Each line in the listing below needs to be transcribed exactly.

→ **Data segment**

——

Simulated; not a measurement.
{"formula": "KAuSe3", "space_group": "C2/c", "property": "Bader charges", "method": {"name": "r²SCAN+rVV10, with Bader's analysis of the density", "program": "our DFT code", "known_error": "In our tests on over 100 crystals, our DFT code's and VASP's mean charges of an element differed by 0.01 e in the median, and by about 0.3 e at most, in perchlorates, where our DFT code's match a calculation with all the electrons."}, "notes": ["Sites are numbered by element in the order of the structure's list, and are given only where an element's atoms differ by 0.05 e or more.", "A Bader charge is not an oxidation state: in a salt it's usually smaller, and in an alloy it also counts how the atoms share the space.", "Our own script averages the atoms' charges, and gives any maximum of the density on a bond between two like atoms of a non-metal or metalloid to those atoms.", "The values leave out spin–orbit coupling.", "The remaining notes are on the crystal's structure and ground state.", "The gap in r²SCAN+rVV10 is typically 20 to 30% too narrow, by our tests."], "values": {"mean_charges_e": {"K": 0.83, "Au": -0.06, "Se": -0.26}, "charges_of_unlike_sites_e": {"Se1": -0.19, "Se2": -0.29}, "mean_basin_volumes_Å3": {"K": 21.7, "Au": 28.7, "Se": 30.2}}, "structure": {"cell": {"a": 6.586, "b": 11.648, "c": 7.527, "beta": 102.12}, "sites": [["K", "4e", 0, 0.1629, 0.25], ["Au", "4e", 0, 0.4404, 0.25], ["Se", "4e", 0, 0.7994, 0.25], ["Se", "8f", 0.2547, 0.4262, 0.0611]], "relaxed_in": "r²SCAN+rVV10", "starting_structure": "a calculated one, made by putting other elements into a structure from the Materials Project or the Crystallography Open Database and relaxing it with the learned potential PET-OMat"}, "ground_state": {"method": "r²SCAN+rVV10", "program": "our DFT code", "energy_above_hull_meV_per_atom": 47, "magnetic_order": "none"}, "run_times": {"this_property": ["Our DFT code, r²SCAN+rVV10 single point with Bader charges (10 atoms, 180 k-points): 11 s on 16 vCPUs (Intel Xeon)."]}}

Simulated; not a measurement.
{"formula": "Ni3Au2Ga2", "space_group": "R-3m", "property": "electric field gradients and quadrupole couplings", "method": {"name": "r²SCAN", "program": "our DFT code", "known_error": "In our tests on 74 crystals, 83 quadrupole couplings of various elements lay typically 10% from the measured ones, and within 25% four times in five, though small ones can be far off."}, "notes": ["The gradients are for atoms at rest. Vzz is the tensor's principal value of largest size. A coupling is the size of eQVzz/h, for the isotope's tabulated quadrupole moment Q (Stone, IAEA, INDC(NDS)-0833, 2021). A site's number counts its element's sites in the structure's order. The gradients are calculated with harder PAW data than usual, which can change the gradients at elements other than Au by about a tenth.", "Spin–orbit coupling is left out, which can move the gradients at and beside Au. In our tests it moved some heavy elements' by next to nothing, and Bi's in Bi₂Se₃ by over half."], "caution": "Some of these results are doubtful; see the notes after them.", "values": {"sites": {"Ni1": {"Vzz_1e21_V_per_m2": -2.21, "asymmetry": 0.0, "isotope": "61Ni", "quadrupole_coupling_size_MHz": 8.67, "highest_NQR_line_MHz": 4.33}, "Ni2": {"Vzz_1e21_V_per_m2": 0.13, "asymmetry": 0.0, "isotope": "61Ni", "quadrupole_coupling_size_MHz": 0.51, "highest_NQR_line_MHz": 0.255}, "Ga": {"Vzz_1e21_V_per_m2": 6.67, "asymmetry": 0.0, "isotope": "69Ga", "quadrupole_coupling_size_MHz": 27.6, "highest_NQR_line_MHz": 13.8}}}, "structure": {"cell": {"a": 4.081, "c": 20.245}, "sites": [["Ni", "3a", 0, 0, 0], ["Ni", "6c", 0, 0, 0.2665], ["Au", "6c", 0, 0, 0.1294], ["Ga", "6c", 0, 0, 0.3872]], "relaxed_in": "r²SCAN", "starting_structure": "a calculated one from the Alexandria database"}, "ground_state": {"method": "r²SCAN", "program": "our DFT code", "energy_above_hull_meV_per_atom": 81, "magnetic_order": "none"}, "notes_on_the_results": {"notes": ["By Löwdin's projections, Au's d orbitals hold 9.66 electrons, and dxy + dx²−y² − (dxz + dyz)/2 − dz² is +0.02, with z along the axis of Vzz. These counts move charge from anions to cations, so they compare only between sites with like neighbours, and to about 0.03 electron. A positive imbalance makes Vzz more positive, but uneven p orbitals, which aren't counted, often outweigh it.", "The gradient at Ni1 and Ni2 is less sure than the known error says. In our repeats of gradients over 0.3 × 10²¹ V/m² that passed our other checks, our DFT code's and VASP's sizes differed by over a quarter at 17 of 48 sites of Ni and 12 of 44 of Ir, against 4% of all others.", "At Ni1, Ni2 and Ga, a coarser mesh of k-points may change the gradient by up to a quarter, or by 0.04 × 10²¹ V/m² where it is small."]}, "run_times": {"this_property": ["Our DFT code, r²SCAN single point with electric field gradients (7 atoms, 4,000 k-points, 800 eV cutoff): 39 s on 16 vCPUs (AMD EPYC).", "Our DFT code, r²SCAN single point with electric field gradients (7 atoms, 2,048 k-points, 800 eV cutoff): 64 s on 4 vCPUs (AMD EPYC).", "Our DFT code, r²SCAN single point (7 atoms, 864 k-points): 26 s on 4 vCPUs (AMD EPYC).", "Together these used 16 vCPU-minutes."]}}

——

→ **Answer for this exercise**
Simulated; not a measurement.
{"formula": "KAuSe3", "space_group": "C2/c", "property": "Bader charges", "method": {"name": "r²SCAN+rVV10, with Bader's analysis of the density", "program": "our DFT code", "known_error": "In our tests on over 100 crystals, our DFT code's and VASP's mean charges of an element differed by 0.01 e in the median, and by about 0.3 e at most, in perchlorates, where our DFT code's match a calculation with all the electrons."}, "notes": ["Sites are numbered by element in the order of the structure's list, and are given only where an element's atoms differ by 0.05 e or more.", "A Bader charge is not an oxidation state: in a salt it's usually smaller, and in an alloy it also counts how the atoms share the space.", "Our own script averages the atoms' charges, and gives any maximum of the density on a bond between two like atoms of a non-metal or metalloid to those atoms.", "The values leave out spin–orbit coupling.", "The remaining notes are on the crystal's structure and ground state.", "The gap in r²SCAN+rVV10 is typically 20 to 30% too narrow, by our tests."], "values": {"mean_charges_e": {"K": 0.83, "Au": -0.06, "Se": -0.26}, "charges_of_unlike_sites_e": {"Se1": -0.19, "Se2": -0.29}, "mean_basin_volumes_Å3": {"K": 21.7, "Au": 28.7, "Se": 30.2}}, "structure": {"cell": {"a": 6.586, "b": 11.648, "c": 7.527, "beta": 102.12}, "sites": [["K", "4e", 0, 0.1629, 0.25], ["Au", "4e", 0, 0.4404, 0.25], ["Se", "4e", 0, 0.7994, 0.25], ["Se", "8f", 0.2547, 0.4262, 0.0611]], "relaxed_in": "r²SCAN+rVV10", "starting_structure": "a calculated one, made by putting other elements into a structure from the Materials Project or the Crystallography Open Database and relaxing it with the learned potential PET-OMat"}, "ground_state": {"method": "r²SCAN+rVV10", "program": "our DFT code", "energy_above_hull_meV_per_atom": 47, "magnetic_order": "none"}, "run_times": {"this_property": ["Our DFT code, r²SCAN+rVV10 single point with Bader charges (10 atoms, 180 k-points): 11 s on 16 vCPUs (Intel Xeon)."]}}

Simulated; not a measurement.
{"formula": "Ni3Au2Ga2", "space_group": "R-3m", "property": "electric field gradients and quadrupole couplings", "method": {"name": "r²SCAN", "program": "our DFT code", "known_error": "In our tests on 74 crystals, 83 quadrupole couplings of various elements lay typically 10% from the measured ones, and within 25% four times in five, though small ones can be far off."}, "notes": ["The gradients are for atoms at rest. Vzz is the tensor's principal value of largest size. A coupling is the size of eQVzz/h, for the isotope's tabulated quadrupole moment Q (Stone, IAEA, INDC(NDS)-0833, 2021). A site's number counts its element's sites in the structure's order. The gradients are calculated with harder PAW data than usual, which can change the gradients at elements other than Au by about a tenth.", "Spin–orbit coupling is left out, which can move the gradients at and beside Au. In our tests it moved some heavy elements' by next to nothing, and Bi's in Bi₂Se₃ by over half."], "caution": "Some of these results are doubtful; see the notes after them.", "values": {"sites": {"Ni1": {"Vzz_1e21_V_per_m2": -2.21, "asymmetry": 0.0, "isotope": "61Ni", "quadrupole_coupling_size_MHz": 8.67, "highest_NQR_line_MHz": 4.33}, "Ni2": {"Vzz_1e21_V_per_m2": 0.13, "asymmetry": 0.0, "isotope": "61Ni", "quadrupole_coupling_size_MHz": 0.51, "highest_NQR_line_MHz": 0.255}, "Ga": {"Vzz_1e21_V_per_m2": 6.67, "asymmetry": 0.0, "isotope": "69Ga", "quadrupole_coupling_size_MHz": 27.6, "highest_NQR_line_MHz": 13.8}}}, "structure": {"cell": {"a": 4.081, "c": 20.245}, "sites": [["Ni", "3a", 0, 0, 0], ["Ni", "6c", 0, 0, 0.2665], ["Au", "6c", 0, 0, 0.1294], ["Ga", "6c", 0, 0, 0.3872]], "relaxed_in": "r²SCAN", "starting_structure": "a calculated one from the Alexandria database"}, "ground_state": {"method": "r²SCAN", "program": "our DFT code", "energy_above_hull_meV_per_atom": 81, "magnetic_order": "none"}, "notes_on_the_results": {"notes": ["By Löwdin's projections, Au's d orbitals hold 9.66 electrons, and dxy + dx²−y² − (dxz + dyz)/2 − dz² is +0.02, with z along the axis of Vzz. These counts move charge from anions to cations, so they compare only between sites with like neighbours, and to about 0.03 electron. A positive imbalance makes Vzz more positive, but uneven p orbitals, which aren't counted, often outweigh it.", "The gradient at Ni1 and Ni2 is less sure than the known error says. In our repeats of gradients over 0.3 × 10²¹ V/m² that passed our other checks, our DFT code's and VASP's sizes differed by over a quarter at 17 of 48 sites of Ni and 12 of 44 of Ir, against 4% of all others.", "At Ni1, Ni2 and Ga, a coarser mesh of k-points may change the gradient by up to a quarter, or by 0.04 × 10²¹ V/m² where it is small."]}, "run_times": {"this_property": ["Our DFT code, r²SCAN single point with electric field gradients (7 atoms, 4,000 k-points, 800 eV cutoff): 39 s on 16 vCPUs (AMD EPYC).", "Our DFT code, r²SCAN single point with electric field gradients (7 atoms, 2,048 k-points, 800 eV cutoff): 64 s on 4 vCPUs (AMD EPYC).", "Our DFT code, r²SCAN single point (7 atoms, 864 k-points): 26 s on 4 vCPUs (AMD EPYC).", "Together these used 16 vCPU-minutes."]}}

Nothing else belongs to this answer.